Oklahoma had a Democratic governor as recently as 2010, a Democratic state senate as recently as 2008, and a Democratic House as recently as 2004 (okay that one's a while ago now).

Yep.

Brad Henry was elected as governor in 2002 and was re-elected with 66% of the vote in 2006. If he hadn't been term-limited in 2010 he most likely would have won again as he was a rather popular governor.

No one would know it today, but Oklahoma at one time had a history of backing progressive, populist issues. The Socialist Party was a significant influence in state elections from the time of statehood up until around the end of WWI, but began losing popularity and was essentially eliminated as a political factor during the Great Depression/Dust Bowl.

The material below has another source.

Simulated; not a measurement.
{"formula": "LiAcTeO5", "space_group": "C2/c", "property": "electric field gradients and quadrupole couplings", "method": {"name": "r²SCAN", "program": "dft", "known_error": "In our tests on 74 crystals, 83 quadrupole couplings of various elements lay typically 10% from the measured ones, and within 25% four times in five, though small ones can be far off."}, "notes": ["The gradients are for atoms at rest. Vzz is the tensor's principal value of largest size. A coupling is the size of eQVzz/h, for the isotope's tabulated quadrupole moment Q (Stone, IAEA, INDC(NDS)-0833, 2021). A site's number counts its element's sites in the structure's order.", "Spin–orbit coupling is left out, which can move the gradients at and beside Te. In our tests it moved some heavy elements' by next to nothing, and Bi's in Bi₂Se₃ by over half.", "We haven't compared a gradient at Ac with measurement, so the known error doesn't cover it.", "The remaining notes are on the crystal's structure and ground state.", "The gap in r²SCAN is typically 20 to 30% too narrow, by our tests."], "values": {"sites": {"Li": {"Vzz_1e21_V_per_m2": 0.167, "asymmetry": 0.37, "Vzz_axis": "along a", "isotope": "7Li", "quadrupole_coupling_size_MHz": 0.161, "highest_NQR_line_MHz": 0.083}, "Ac": {"Vzz_1e21_V_per_m2": 50.3, "asymmetry": 0.53}, "Te": {"Vzz_1e21_V_per_m2": 19.3, "asymmetry": 0.02}, "O1": {"Vzz_1e21_V_per_m2": 11.6, "asymmetry": 0.67, "isotope": "17O", "quadrupole_coupling_size_MHz": 7.21, "highest_NQR_line_MHz": 2.01}, "O2": {"Vzz_1e21_V_per_m2": 11.8, "asymmetry": 0.26, "isotope": "17O", "quadrupole_coupling_size_MHz": 7.28, "highest_NQR_line_MHz": 2.16}, "O3": {"Vzz_1e21_V_per_m2": 11.7, "asymmetry": 0.19, "isotope": "17O", "quadrupole_coupling_size_MHz": 7.25, "highest_NQR_line_MHz": 2.16}}}, "structure": {"cell": {"a": 6.459, "b": 9.505, "c": 7.255, "beta": 106.82}, "sites": [["Li", "4e", 0, 0.3087, 0.25], ["Ac", "4e", 0, 0.6545, 0.25], ["Te", "4a", 0, 0, 0], ["O", "4e", 0, 0.9272, 0.25], ["O", "8f", 0.0942, 0.1848, 0.0867], ["O", "8f", 0.2018, 0.444, 0.4464]], "relaxed_in": "r²SCAN", "starting_structure": "a calculated one from the Alexandria database"}, "ground_state": {"method": "r²SCAN", "program": "dft", "energy_above_hull_meV_per_atom": 0, "magnetic_order": "none"}, "run_times": {"this_property": ["r²SCAN single point with electric field gradients (16 atoms, 192 k-points): 10 s on 16 vCPUs (Intel Xeon)."]}}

The current Republican supermajority in the Oklahoma Congress has run a budget deficit every year since at least 2014, leading to multiple cuts in state services across the board. Teachers haven't received a raise since the Great Recession and education funding has been cut every year for at least the past 5 years. This upcoming mid-term election could be very interesting if it turns into a wave election.

Fun facts: Brad Henry and I share a hometown, and his wife Kim Henry was my high school government teacher.

Another fun fact: current Republican governor Mary Fallin is from a town nearby my home town and went on several dates with my father when they were in high school - I'm less proud of that fun fact.